April 11, 2013
Cloud storage service Dropbox is adding single sign-on (SSO) in a bid to appeal to the business sector.
SSO “works behind the scenes” to enable users to eliminate multiple sign-ins. Instead, users simply sign in with a central identity provider, such as Active Directory, to securely access Dropbox and any of the other business apps they use. This allows companies to put their current identity provider in charge of the authentication process.
“SSO means ease — one fewer password to remember and one fewer step to get to your work,” says Dropbox’s Anand Subramani in a blog post.
“Once logged in to your system, there’s no need to sign in to Dropbox separately. For IT admins, SSO means additional security and administrative management. Single sign-on gives you complete ownership of the authentication process and works with your company’s existing password policies. It also easily ties into the existing Dropbox provisioning and de-provisioning API to provide further Active Directory integration.”
Dropbox is partnering with Ping Identity, Okta, OneLogin, Centrify, and Symplified to make SSO a reality for its customers come May.
Formerly known as Dropbox for Teams, the service will now go by Dropbox for Business.
PC Market Takes Another Big Hit
Global computer shipments dipped 14 percent in the first-quarter from 2012 — a more significant fall than the 7.7 percent decline predicted by International Data Corp. (IDC).
This is by far the worst quarter yet since IDC began tracking quarterly PC shipments in 1994, and it’s the fourth consecutive quarter of year-over-year shipment declines.
Fellow research firm Gartner’s numbers were not quite as dismal, but still indicated a significant first-quarter drop — 11 percent.

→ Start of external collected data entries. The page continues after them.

DFT results

In experiments on bulk In0.5Ga0.5Sb (alloy, F-43m), the band gap is 0.43 eV. HLE17 predicts that the (110) facet of ordered In0.5Ga0.5Sb in #31 (8.7 Å film) has a theoretical min. direct gap of 0.757 eV.

r2SCAN+D3(BJ)+SOC predicts that FrLi2As in #59 has a theoretical min. direct gap of 0.821 eV.

HISS gives the (0001) facet of hexagonal LaH3O3 (5.7 Å film) a theoretical min. direct gap of 6.249 eV.

DFT (PBEsol) predicts that the (10-10) facet of MgPb2S3 in #164 (13.8 Å film) has a theoretical min. direct gap of 0.984 eV.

DFT results

Task: estimate the HSE06 hybrid DFT result for a neutral hafnium monovacancy (VHf) (next to 2 Ga, 2 Hf and 10 Zn) in Hf2Zn3Ga in Pmm2, no. 25 (supercell size: 36 atoms).
Answer: near-Fermi-level density of states (DOS, window half-width ≈ 0.4 eV) 0.355 states/eV per atom

Task: estimate the HSE06 hybrid DFT result for K2PbO3 in Cmc21.
Answer: a 10.68 Å, lattice parameter b 7.022 Å and lattice constant c 5.984 Å
As measured, it has a = 10.64, b = 7.09, c = 5.98 Å (on the paper's own axes).

Q: What does DFT-LDA give for Fe substituting for V in VPd3 in Pm-3m (1 in 8)?
A: The near-Fermi-level density of states (DOS, window half-width ≈ 0.4 eV) is 1.049 states/eV per atom, the spin polarization near EF is 51.28 % and the maximum local spin moment is 3.333 μ_B.

Task: estimate the MACE-MPA-0+D3(BJ) (machine-learned potential) result for RbK2OsO4 in I-4m2, no. 119.
Answer: elastic constant C44 15.08 GPa, Poisson's ratio νH in the Hill approximation 0.302, polycrystalline longitudinal elastic wave velocity vl 3.812 km s⁻¹, polycrystalline transverse sound velocity 2.031 km s⁻¹ and θD from the mean sound velocity 257.2 K

Q: What does DFT-LDA give for Ca6SeTe2S3 in C2 (remark: doubtful: it includes the strain energy of another functional's geometry)?
A: The mixing energy relative to Ca6SeTe5 and Ca6SeS5 in the C2/m structure is 46.44 meV per atom.

Q: What does DFT (PBEsol) give for KBiSe2 in R3m, no. 160?
A: The V/N is 29.9 Å^3/atom.
Experiment gives KBiSe2 (R-3m) a volume of 30.22 Å³/atom (298 K, diffraction).

Task: estimate the HISS result for the (001) surface of BaTiO3 in P21/m (12.6 Å film).
Answer: calculated direct band gap 6.024 eV
Experiment gives bulk BaTiO3 (tetragonal, P4mm) a smallest direct gap of 3.13 eV (single crystal, 298 K, from k^2 extrapolation, optical absorption edge).

Task: estimate the r2SCAN meta-GGA result for U2IrC2 in I4/mmm, no. 139.
Answer: near-Fermi-level density of states (DOS, window half-width ≈ 0.4 eV) 0.915 states/eV per atom, spin polarization near EF 69.50 % and maximum local spin moment 1.150 μ_B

Gartner said it was the first time the number of PC shipments fell below 80 million units since the second quarter of 2009.
According to IDC analyst Bob O’Donnell, the release of Microsoft’s Windows 8 — which was expected to boost sales — did more harm than good.
“While some consumers appreciate the new form factors and touch capabilities of Windows 8, the radical changes to the (user interface), removal of the familiar Start button, and the costs associated with touch have made PCs a less attractive alternative to dedicated tablets and other competitive devices,” O’Donnell said. “Microsoft will have to make some very tough decisions moving forward if it wants to help reinvigorate the PC market.”
Developers to Have Google Glass Within Month
Google Glass, explorer edition, will soon be in the hands of the developers who shelled out $1,500 to be the first people to own the futuristic, titanium-framed spectacles.
Reports on how soon vary with some saying one month and others saying within 20 days.
Either way, the wearable-computing device will reach developers prior to the Google I/O 2013 conference, which begins May 15.Google first introduced Glass at last year’s I/O conference.
Developers are responsible for picking up their spectacles in person, either in Los Angeles, San Farncisco or New York.
Glass is expected to be released to the general public before year’s end for less than the $1,500 early adopters are paying.